“Would you please wee in the garden.”
I was sitting quietly, reading the newspaper…
“Next time you go to the bathroom…”
“Would you please wee in the garden.”
As far as I was concerned, we had discussed this before we bought the house — one bathroom was going to be OK for a year or so, if that’s what it takes to get the house we want.
“I thought you said that having one bathroom was going to be OK for a year or so, if that’s what it takes to get the house we want.”
Mrs Albion looked up from her pamphlet.
“Nooo… it’s to keep the foxes away. It says here that the men of the house should be encouraged to wee in the garden so that the fox thinks it is competing for territory with a large animal.”
“It is — it’s competing with us!”
“Well, you’d better make sure it knows that darling.”
‘As cunning as a fox’ is far more than just a figure of speech. Long before the ban on fox hunting the crafty critters realised they were better off in the city. Four of them used to visit the courtyard of our apartments in Notting Hill — they would race around and around the pond clockwise, then around and around in the other direction, then jump all over the lavender beds and disappear over the fence from whence they came. In summer it was their nightly ritual. And one morning I came snout to knee with one near Leather Lane, in The City, so I was sure we would have them here in Hackney.
The first hint was loud clucking from the fox-proof-hen-pen. Sybil was standing as tall as a bantam can, with her shoulders puffed out, comb wobbling and feet stomping. (Basil was eating, and looking sleepy.) From our bedroom window I followed her gaze and saw the fox. It was backing away — startled by the ferocity of the poultry — stepping backwards with every crescendo of clucking. I ran out the door, down three stairs to the landing, around the corner, down more stairs, around the corner and along the short hall to the balcony door. I threw back the bolts on the door and leaped through. The fox was gone before I could throw anything at it.
But not before it left a fox calling card in the back garden.
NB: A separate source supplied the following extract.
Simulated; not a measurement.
{"formula": "Zr4As3P", "space_group": "R-3m", "property": "orbital make-up of the electronic states", "method": {"name": "r²SCAN, with Löwdin's projections of the states", "program": "our DFT code", "known_error": "In our tests on 61 crystals, our DFT code and VASP agreed within 0.05 eV on a centre and 1 point on a share nine times in ten, but another choice of orbitals often changes a share by 10 to 60% of itself, and typically moves a centre by 0.1 eV, or by 0.3 for an early metal's d and 0.7 for a metal's p."}, "notes": ["Our DFT code projects the states on free atoms' orbitals, made orthogonal by Löwdin's method, and our own script averages over energy, so counts and shares are approximate.", "A shell's centre is the mean energy of the middle 80% of its filled states, over all its element's atoms, and its marks are the means around their 10% and 90% points. Its count includes its share of the bonds, so a formally empty shell has one too.", "Energies are from the Fermi level, and states are counted down to −17 eV. A shell may have gaps between its marks, so its centre is a mean and needn't be a level. Weight in a distant band can pull a mark far out, and the centre too.", "Densities of states are of both spins, and are converged to about 5%, except beside narrow peaks and in dips. Those at the Fermi level are averaged over about 0.1 eV, so beside a steep edge they take in its tail.", "The rest of the states lies in shells that aren't named, such as most elements' outer s, or in no orbital, as between the atoms. Most metals' empty p shells aren't projected on, so their neighbours' counts and shares take in part of that weight."], "caution": "The crystal's structure or ground state is in some doubt; see the notes after the results.", "values": {"filled_shells": {"Zr 4d": {"electrons_per_atom": 3.1, "centre_eV": -3.34, "lower_mark_eV": null, "upper_mark_eV": -0.4}, "As 4s": {"electrons_per_atom": 1.5, "centre_eV": -11.89, "lower_mark_eV": -12.5, "upper_mark_eV": -10.7}, "As 4p": {"electrons_per_atom": 3.8, "centre_eV": -3.93, "lower_mark_eV": -5.5, "upper_mark_eV": -2.2}, "P 3p": {"electrons_per_atom": 3.8, "centre_eV": -4.3, "lower_mark_eV": -5.7, "upper_mark_eV": -2.7}}, "states_at_the_fermi_level_per_eV_per_atom": 0.45, "mean_states_per_eV_per_atom_in_ranges_from_the_fermi_level": {"−1.5 to 0 eV": 0.31, "−0.3 to 0 eV": 0.44, "0 to 0.3 eV": 0.41, "0 to 1.5 eV": 0.7}, "shares_at_the_fermi_level_percent": {"Zr 4d": 83, "As 4p": 9, "P 3p": 2, "As 4s": 1, "the rest": 5}, "states_at_the_fermi_level_per_eV_per_atom_of_its_element": {"Zr 4d": 0.75, "As 4s": 0.007, "As 4p": 0.11, "P 3p": 0.068}}, "structure": {"cell": {"a": 3.822, "c": 37.719}, "sites": [["Zr", "6c", 0, 0, 0.1294], ["Zr", "6c", 0, 0, 0.3743], ["As", "3a", 0, 0, 0], ["As", "6c", 0, 0, 0.2488], ["P", "3b", 0, 0, 0.5]], "relaxed_in": "r²SCAN", "starting_structure": "a calculated one from the Alexandria database"}, "ground_state": {"method": "r²SCAN", "program": "our DFT code", "energy_above_hull_meV_per_atom": 75, "magnetic_order": "none"}, "notes_on_the_results": {"notes": ["Part of Zr 4d lies far down, among the s bands, which pull its lower mark down to −8.3 eV, so that isn't given as a value.", "Within 1.5 eV of the Fermi level the density of states, per eV and atom and averaged over about 0.1 eV, is highest (0.96) at the upper end of that range. Within 1.5 eV of the Fermi level it is lowest (0.16) at the lower end of that range.", "The remaining notes are on the crystal's structure and ground state.", "Another structure of this formula, one from OQMD in space group P-3m1, lies 74 meV per atom below the crystal."]}, "run_times": {"this_property": ["Our DFT code, r²SCAN single point with density of states (8 atoms, 11×11×11 k-mesh, 20×20×20 k-mesh for the density of states): 79 s on 16 vCPUs (Intel Xeon)."]}}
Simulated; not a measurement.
{"formula": "Ba5Ag4In", "space_group": "P4/mmm", "property": "orbital make-up of the electronic states", "method": {"name": "r²SCAN, with Löwdin's projections of the states", "program": "our DFT code", "known_error": "In our tests on 61 crystals, our DFT code and VASP agreed within 0.05 eV on a centre and 1 point on a share nine times in ten, but another choice of orbitals often changes a share by 10 to 60% of itself, and typically moves a centre by 0.1 eV, or by 0.3 for an early metal's d and 0.7 for a metal's p."}, "notes": ["Our DFT code projects the states on free atoms' orbitals, made orthogonal by Löwdin's method, and our own script averages over energy, so counts and shares are approximate.", "A shell's centre is the mean energy of the middle 80% of its filled states, over all its element's atoms, and its marks are the means around their 10% and 90% points. Its count includes its share of the bonds, so a formally empty shell has one too.", "Energies are from the Fermi level, and states are counted down to −12 eV, or −17 for Ba 5p, In 5s and In 5p. A shell may have gaps between its marks, so its centre is a mean and needn't be a level. Weight in a distant band can pull a mark far out, and the centre too.", "Densities of states are of both spins, and are converged to about 5%, except beside narrow peaks and in dips. Those at the Fermi level are averaged over about 0.1 eV, so beside a steep edge they take in its tail.", "The rest of the states lies in shells that aren't named, such as most elements' outer s, or in no orbital, as between the atoms. Most metals' empty p shells aren't projected on, so their neighbours' counts and shares take in part of that weight.", "The empty d shell of Ba is projected on for the shares, and not for the counts.", "The d shell of Ba is wide enough to take in part of the neighbours' states, so its weight at the Fermi level can be too high.", "These states are calculated without spin–orbit coupling, which would split Ba 5p and In 5p."], "structure": {"cell": {"a": 4.098, "c": 20.78}, "sites": [["Ba", "1a", 0, 0, 0], ["Ba", "2g", 0, 0, 0.1953], ["Ba", "2g", 0, 0, 0.3929], ["Ag", "2h", 0.5, 0.5, 0.0975], ["Ag", "2h", 0.5, 0.5, 0.2922], ["In", "1d", 0.5, 0.5, 0.5]], "relaxed_in": "r²SCAN", "starting_structure": "a calculated one from the Alexandria database"}, "values": {"filled_shells": {"Ba 5p": {"electrons_per_atom": 6.0, "centre_eV": -14.33, "lower_mark_eV": -14.7, "upper_mark_eV": -14.0}, "Ag 4d": {"electrons_per_atom": 9.9, "centre_eV": -4.86, "lower_mark_eV": -5.0, "upper_mark_eV": -4.7}, "In 5s": {"electrons_per_atom": 1.7, "centre_eV": -4.95, "lower_mark_eV": -5.7, "upper_mark_eV": -3.3}, "In 5p": {"electrons_per_atom": 2.8, "centre_eV": -0.91, "lower_mark_eV": -4.8, "upper_mark_eV": -0.2}}, "states_at_the_fermi_level_per_eV_per_atom": 0.86, "mean_states_per_eV_per_atom_in_ranges_from_the_fermi_level": {"−1.5 to 0 eV": 0.45, "−0.3 to 0 eV": 0.72, "0 to 0.3 eV": 0.94, "0 to 1.5 eV": 0.88}, "shares_at_the_fermi_level_percent": {"Ba 5d": 60, "In 5p": 10, "Ag 4d": 2, "In 5s": 1, "the rest": 28}, "states_at_the_fermi_level_per_eV_per_atom_of_its_element": {"Ba 5d": 1.04, "Ag 4d": 0.033, "In 5s": 0.047, "In 5p": 0.86}}, "ground_state": {"method": "r²SCAN", "program": "our DFT code", "energy_above_hull_meV_per_atom": 42, "magnetic_order": "none"}, "notes_on_the_results": {"notes": ["Within 1.5 eV of the Fermi level the density of states, per eV and atom and averaged over about 0.1 eV, is highest (1.28) at +1.20 eV. It stays above half of that from +0.68 to +1.43 eV. Within 1.5 eV of the Fermi level it is lowest (0.12) at the lower end of that range."]}, "run_times": {"this_property": ["Our DFT code, r²SCAN single point with density of states, 2 runs (10 atoms, 243 k-points, 1,024-point k-mesh for the density of states): 27 to 30 s each on 16 vCPUs (AMD EPYC).", "Of these, the runs added for the analysis of the shells (methods run: r²SCAN) used 7.2 vCPU-minutes.", "Of these, the runs added for the analysis of the Fermi level (methods run: r²SCAN) used 8.0 vCPU-minutes.", "A calculation may also rest on runs that weren't added for it."]}}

I buried it — can’t have the fox marking its territory.
So I started marking mine. And the next day I ordered an ultrasonic fox repeller.
The fox did not return.
Neither did the girls lay any eggs.
I removed the ultrasonic fox repeller.
The girls started laying eggs again.
A few days later, 4am. The sun is about to come up and I happen to be up already. I peek out front window on the landing just in time to see the fox trot along the footpath, turn through our open front gate — without hesitating — run up our front stairs and disappear along the top of the wall at the side of the house towards the back garden.
I turn on the ultrasonic fox repeller, at the opposite end of the garden from the hens. We see no more fox poo.
I move the ultrasonic fox repeller closer to the Eglu. The hens stop laying.
I turn off the ultrasonic fox repeller.
A few days later I find fox poo on the side path.
I get up to go to the loo in the middle of the night and I hear the squeal of a fox. It’s a distinctive squeal — it could only be a fox, or a child being tortured. Instead of heading to the bathroom I walk through the kitchen, towards the back door. It is unlocked for some reason — so it opens silently. I step onto the back doormat. The bolt on the door rattles. There is a crash from the tree near the house and a blur leaps from the bushes.
It lands in the middle of the garden, towards the back fence.
It pauses on the paved area at the end of the garden, looking at me, I am sure.
I clap my hands. The sound ricochets off the neighbouring houses. The fox leaps over the back fence.
I swagger towards the tree, and mark my territory.